We're off to buy some lumber for those shelves. More later, maybe.
UPDATE: David Meadows over at Rogue Classicism notes the silliness of the A.P. article. This occurred to me too, but I didn't have time to pursue it because we were about to go out the door. The article (second link above) has this bit:
Israeli archaeologist Yardena Alexander says the Arab town was built near the ancient village.
The jar pieces date to the Roman period, when Jesus traveled in the Galilee.
"All indications from the archaeological excavations suggest that the site of the wedding was [modern-day] Cana, the site that we have been investigating," said Alexander as she cleaned the site of mud from winter rains.
American archaeologists excavating a rival site several miles to the north also have found pieces of stone jars from the time of Jesus and say they have found biblical Cana.
Another expert, archaeologist Shimon Gibson, cast doubt on the find at modern Cana, since such vessels are not rare and it would be impossible to link a particular set of vessels to the miracle.
"Just the existence of stone vessels is not enough to prove that this is a biblical site," and more excavations are needed, he said.

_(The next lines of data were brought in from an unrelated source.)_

hybrid DFT (HSE06) gives Cu4FeSe4 [I-42m] a computed E_g of 0.00 eV.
| Compound | Method | abs(d33) [pC/N] |
|---|---|---|
| zinc blende magnesium selenide | r2SCAN+rVV10, for one domain at 0 K | 0.0 |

Computed values

Sc₆Al₂O (space group #225), (111) face, 15.2 Å thin film by SevenNet-0 (machine-learned potential) -> surface energy 1.2 J/m²
Sn₂PbP₂Se₆ (space group #147) by TM (remark: doubtful: the cell isn't fully relaxed) -> electron effective mass 0.36 electron masses
ordered Cd₀.₅Hg₀.₅S (space group #33), P_S (site 2 of 2), 1 in every 16 substituted by r2SCAN+SOC (remark: doubtful: it includes the strain energy of another functional's geometry) -> substitution energy 2.0 eV
BaLa₂Cu (space group #164) by HISS -> density of states within about 0.4 eV of the Fermi level 1.516 states/eV per atom
Mn4AlZn3 (space group I4/mmm) by MACE-MPA-0 (machine-learned potential) -> bulk modulus 113 GPa
SrAu₂SiTe₃Se (space group #1) by DFT-PBEsol -> bulk modulus 26 GPa
CaCuSb (space group #194), (11-20) face, 6.6 Å thin film by DFT-r2SCAN -> mean distance to the nearest neighbour 2.697 Å, distance between the film's outermost nuclei 4.817 Å, shortest distance between two atoms 2.478 Å
LaSc₂Ga₂ (space group #139) by DFT-r2SCAN -> lattice constant a 4.439 Å, lattice constant c 12.29 Å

My bold-font emphasis. The emphasized phrase is weird. It seems to imply that someone was claiming not only that the excavation is of the right town at the right time (which is possible, if yet to be proven), but that it had found the actual room of the wedding and the actual jars that Jesus used (which is silly). I'm quite sure the archaeologists said no such thing. The only guesses I can hazard are either that the reporter misunderstood and incorrectly paraphrased whatever Gibson said or that the reporter misunderstood what the excavators said and asked Gibson if he thought that the jars were the ones from the wedding at Cana story.